VMware NSX-T Data Center
VMware NSX-T Data Center 2.x

Cause

This issue occurs as NSX datapath determines where a packet is destined by querying the logical switch MAC table and N-VDS MAC table.

Logical switch MAC table determines which remote TEP the packet is destined to. If no entry is hit, the packet will be replicated to remote TEPs or MTEPs with respect to the replication mode configured for the certain logical switch.

N-VDS MAC table determines which switch port(s) the packet is destined to. If N-VDS has MAC learning and unknown unicast flooding enabled, and no MAC table entry is hit, the packet will be flooded to the entire L2 network.

Resolution

This is by design of the NSX datapath and traceflow results reflect the actual behavior of NSX datapath.

Workaround:
To work around this issue, for the flooding caused by logical switch replication, a second traceflow on the same request in a short time should yield only one delivered observation provided that the overlay/underlay network is configured correctly.

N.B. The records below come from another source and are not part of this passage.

| Formula | Space group | Functional | Remark | E_form [eV/atom] |
|---|---|---|---|---|
| AlHfMgO6Sc | R3 | HSE06 | - | -3.37 |
| Al4V2Y | I4/mmm | r²SCAN | - | -0.40 |
| C26H17F2NO4 | P-1 | HSE06+D3(BJ) | doubtful: it includes the strain energy of another functional's geometry | -0.22 |
| CaPPd | P6_3/mmc | TM | - | -0.95 |
| CaO6Ru2Sr | P4/mmm | SevenNet-0 (machine-learned potential) | - | -1.73 |
| Cu2HgSc3 | P4/mmm | r2SCAN+SOC | - | -0.39 |
| As3Ga7P4 | R3m | r²SCAN | - | -0.48 |
| Ca2Ir3Sn | R-3m | HSE06 | doubtful: it includes the strain energy of another functional's geometry | -0.51 |
| AlCoIrTi | F-43m | RPA@PBEsol | doubtful: it includes the strain energy of another functional's geometry | -0.79 |
| Pt3Se8W | C2/m | optB88-vdW | doubtful: it includes the strain energy of another functional's geometry | -0.22 |
| Al2Cu3Hf2Rh | P3m1 | BLYP | doubtful: it includes the strain energy of another functional's geometry | -0.47 |
| Mn4Ni5 | I4/m | GGA-PBEsol | - | 0.08 |
| Ga4GdO12Y3 | Pm | r²SCAN | - | -2.99 |
| Al2AuLiSe4 | I-42m | r²SCAN | - | -0.90 |
| Ti3Ga | Cmcm | r2SCAN+rVV10 | - | -0.37 |
| AgRhSe2 | R-3m | GGA-PBEsol | - | -0.18 |
| Co4Ni3Pt | P2/m | GGA-PBEsol | - | 0.01 |
| BaMgPb | P4/nmm | N12 | - | -0.38 |
| O8ScTe2Tl | P-3m1 | MS0 | doubtful: it includes the strain energy of another functional's geometry | -1.50 |
| I6Li2Te | R-3 | r2SCAN+D3(BJ) | - | -0.96 |
| PbHfS3 | R-3 | HSE06 | - | -1.23 |
| LiNiY | Pmma | WC | doubtful: it includes the strain energy of another functional's geometry | -0.20 |
| GaN4Sc2Y | Cm | optB88-vdW | doubtful: it includes the strain energy of another functional's geometry | -1.76 |
| SrLaGaO4 | I4mm | WC | - | -2.91 |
Computed values

tetragonal WNbC2 in P4/mmm, tetragonal by r2SCAN => C13 163.9 GPa, C33 734.4 GPa, C44 167.2 GPa, νH 0.261, longitudinal wave velocity of the polycrystalline aggregate 7.324 km/s, polycrystalline shear wave velocity 4.163 km/s
tetragonal potassium tetrafluorogallate (KGaF4) in I-4m2, tetragonal by PBE => C13 8.31 GPa, C33 25.47 GPa, C44 4.66 GPa
tetragonal SrZrO2Te in P4/mmm, tetragonal by r2SCAN+D3(BJ) => C13 19.33 GPa, C33 139.6 GPa, C44 21.45 GPa, νH 0.271
rhombohedral bismuth sulfide (Bi2S3) in R-3m, rhombohedral by PBE+D3(BJ) => C13 22.03 GPa, C33 41.23 GPa, C44 23.87 GPa, νH 0.239
trigonal YLuAl2O6 in P-3m1, trigonal by PBE => C13 143.4 GPa, C33 273.1 GPa, C44 129.6 GPa, νH 0.288, longitudinal wave velocity of the polycrystalline aggregate 7.074 km/s, polycrystalline shear wave velocity 3.857 km/s
ZrTiCN in P4/mmm by r2SCAN => C13 115.4 GPa, C33 495.7 GPa, C44 172.5 GPa, νH 0.208, longitudinal wave velocity of the polycrystalline aggregate 9.165 km/s, polycrystalline shear wave velocity 5.564 km/s [experiment: ZrTiCN (alloy, Fm-3m): Poisson's ratio = 0.21 (sound velocity)]
tetragonal yttrium tantalate (YTaO4) in I41md, tetragonal by PBE => C13 112.2 GPa, C33 375.5 GPa, C44 77.46 GPa, νH 0.331, longitudinal wave velocity of the polycrystalline aggregate 6.217 km/s, polycrystalline shear wave velocity 3.128 km/s
trigonal In3Ga2AlAs6 in P3m1, trigonal by r2SCAN => C13 31.03 GPa, C33 139.3 GPa, C44 28.08 GPa, νH 0.270, estimated Vickers hardness (empirical correlation) 5.236 GPa, longitudinal wave velocity of the polycrystalline aggregate 4.603 km/s
cadmoselite (cadmium selenide) by r2SCAN => C13 37.43 GPa, C33 83.18 GPa, C44 13.03 GPa, νH 0.368, longitudinal wave velocity of the polycrystalline aggregate 3.614 km/s, polycrystalline shear wave velocity 1.653 km/s [experiment: C13 = 38.9 GPa (hexagonal, single crystal, 298 K), C33 = 84.3 GPa, C44 = 13 GPa (hexagonal, 298 K, ultrasound), Poisson's ratio = 0.37, longitudinal speed of sound = 3.63 km/s, transverse speed of sound = 1.54 km/s (300 K)]
tetragonal SnNbGe2 in P-4m2, tetragonal by RPBE => C13 45.84 GPa, C33 64.25 GPa, C44 5.57 GPa, νH 0.441, longitudinal wave velocity of the polycrystalline aggregate 3.442 km/s, polycrystalline shear wave velocity 1.116 km/s
rhombohedral Al4TeSe2S in R3m, rhombohedral by LDA => C13 10.79 GPa, C33 33.49 GPa, C44 9.39 GPa, νH 0.244
Al3AsSb2 in P3m1 by LDA => C13 31.56 GPa, C33 121.6 GPa, C44 30.75 GPa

crystal	space group	method	net magnetic moment μ [Bohr magnetons per atom]
TiV2C3	C2/m	r2SCAN	0.00
ReSeS (rhenium sulfide selenide)	#15	vdW-DF-cx	0.00
Pt$_{2}$Te	#194	r2SCAN	0.00
Ag2Ni2(TeO3)3	R3	r²SCAN+U	0.00
NbTi$_{2}$N$_{4}$	#65	PBEsol	0.00
Be$_{5}$Si$_{3}$	#194	PBEsol	0.00
BaLaScZrO6	P21/m	LDA	0.00
W$_{5}$TeO$_{18}$	#147	r²SCAN+U	0.00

Simulation summary

| Formula | Symmetry | System | Functional | Remark | Result |
|---|---|---|---|---|---|
| Cs4FrHBr4 | I4/m, No. 87 | uniaxially strained by +1.5% along [100] | HSE | - | lattice parameter c 7.250 Å; D_calc 3.726 g cm⁻³; mean nearest-neighbour distance 3.523 Å; shortest Cs–neighbor distance in the first coordination shell 3.412 Å; longest Cs–neighbour distance in the first coordination sphere 3.821 Å; avg. transverse strain ε_T -0.362 % |
| Na2SiSeO6 | R3 | +2.25% biaxial strain in the (11-20) plane | GGA-PBEsol | - | ε(0) 8.6 |
| MoAu6Al | P4/mmm | - | HISS | not the ground state | density of states N(E) averaged over approximately E_F ± 0.2 eV 0.344 states/eV per atom; spin polarization near E_F -6.18 %; largest on-site spin moment 3.355 μ_B |
| AlAgCa2S4 | I-42m, No. 121 | - | r²SCAN | - | cell volume per atom 26.0 A^3/atom |
| SnInCu | P4/nmm, No. 129 | - | HSE12 | doubtful: it includes the strain energy of another functional's geometry | energy relative to the F-43m phase 13.35 meV per atom |
| MnCaBr4Cl2 | C2, No. 5 | - | rVV10 | - | CBM effective mass 0.82 m0 |
| In2Ir | P4/mmm, No. 123 | - | SevenNet-l3i5 (machine-learned potential) | doubtful: it relaxed to a cell whose proportions differ from the given one's by over 8% | bulk elastic modulus 85 GPa |
| HfYSbO6 | P312, No. 149 | - | GGA-PBEsol | - | CBM effective mass 0.46 m0 |
| HgPbSe2 | R3m, No. 160 | - | r2SCAN+rVV10 | - | cell volume per atom 32.4 A^3/atom |
| GaAgBe2Se4 | I-42m, No. 121 | - | r²SCAN | without LO-TO splitting | highest Γ-point phonon frequency 481 1/cm |
| AlMg | Pm-3m, No. 221 | - | AM05 | without LO-TO splitting | highest Γ-point phonon frequency 276 1/cm |
| Zr6CN5 | P-3m1, No. 164 | - | r²SCAN | - | E_form -1.81 eV atom⁻¹ |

Furthermore, in NSX-T 2.5.0 and newer versions, you can observe a logical replication observation if the traceflow packet is replicated in logical forwarding.

For the flooding caused by N-VDS flooding, make sure two endpoints have two-way communication (like TCP connection or ICMP echo/reply exchange) and then perform a second traceflow on the same request in a short time, then there should be only one delivered observation provided that the overlay/underlay network is configured correctly.